The Terror (2018), commissioned by Zeitgeist for their 2018 Halloween Festival, is a chamber piece inspired by the 2007 historical fiction novel of the same name by author Dan Simmons. Simmons's novel fictionalized the account of Captain Sir John Franklin's lost expedition of HMS Erebus and HMS Terror to the Arctic, in 1845. The story is non-linear and told from multiple perspectives. Each melodic instrument represents a different perspective; sometimes they align and at other times they may be inverted. In the piece, I attempt to convey the sense of fear of being isolated and not knowing if you will make it to your destination or return home. I attempt to convey a deep hunger, as many of the crew starved to death. I create an environment of creaking ships, slowly cracking ice and wind. Hidden within the notes is the magnificent polar bear type beast who haunts the last of the survivors.

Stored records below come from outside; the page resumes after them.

| Crystal | Space group | Case | Theory | Remark | Transition level above valence band (+1/0) [eV] |
|---|---|---|---|---|---|
| cubic LiIn$_5$S$_8$ | F$\bar{4}$3m | tin-for-indium substitution | ML-r2SCAN with HSE06 band edges | further charges may be stable | 1.45 |
| orthorhombic CsHgTa$_3$O$_9$ | Pnma | native mercury interstitial | ML-r2SCAN with HSE06 band edges | further charges may be stable | 3.07 |
| tetragonal CaSO$_4$ | I4$_1$/a | vacant calcium site | ML-HSE06 hybrid DFT | further charges may be stable | 0.53 |
| monoclinic BaSiSbP | Cc | copper-for-silicon substitution | ML-HSE06 hybrid DFT | further charges may be stable | 0.13 |
| monoclinic FrOH·3H$_2$O | P2$_1$/c | potassium-for-francium substitution | ML-r2SCAN+rVV10 with HSE06 band edges | further charges may be stable | 1.50 |
| monoclinic CaZrSi$_2$O$_7$ | C2 | erbium-for-calcium substitution | ML-HSE06 hybrid DFT | further charges may be stable; 4f levels left out | 5.39 |
| Zn4MnSe4S | Imm2 | Eu on Mn's site | ML-HSE06 hybrid DFT | further charges may be stable | 0.85 |
| trigonal AlSiP | P3m1 | carbon-for-phosphorus substitution | ML-HSE06 hybrid DFT | further charges may be stable | 0.01 |
| Mg2HgCdSe4 | I-42m | Si on Cd's site | ML-r2SCAN+rVV10 with HSE06 band edges | further charges may be stable | 1.62 |
| Bi2O2Se | C2/c | interstitial H | ML-HSE06 hybrid DFT | further charges may be stable | 1.64 |
| orthorhombic Cd$_2$ZnO$_3$ | Imm2 | aluminum-for-zinc substitution | ML-HSE06 hybrid DFT | further charges may be stable | 1.24 |
| monoclinic Y$_3$ONSe$_2$ | C2/m | iodine-for-oxygen substitution | ML-HSE06 hybrid DFT | further charges may be stable | 2.83 |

The music of Daniel Nass has been reviewed as “playful,” “eerie,” and “witty.” He has received numerous awards and recognitions, including ASCAP awards, as well as invitations to SEAMUS and SCI national conferences, and prizes in the ISU Carillon Composition Competition, the UMKC Chamber Music Composition Competition, and was one of three composers awarded a commission to write a new choral work for the Young New Yorkers’ Chorus. Other recent commissions include Zeitgeist, Stone Arch Collective, pianist Matthew McCright, Sod House Theater, and the dream songs project. A native of Howard Lake, Minnesota, Nass holds degrees from Saint Olaf College, the University of Missouri – Kansas City Conservatory of Music, and the University of Texas at Austin. Past teachers include Kevin Puts, Donald Grantham, James Mobberley, Chen Yi, and Peter Hamlin. His works are distributed through his self-publishing company, Daniel Nass Music, and recordings are available on the Innova, Centaur, Crescent Phase, and Avid Sound Records labels.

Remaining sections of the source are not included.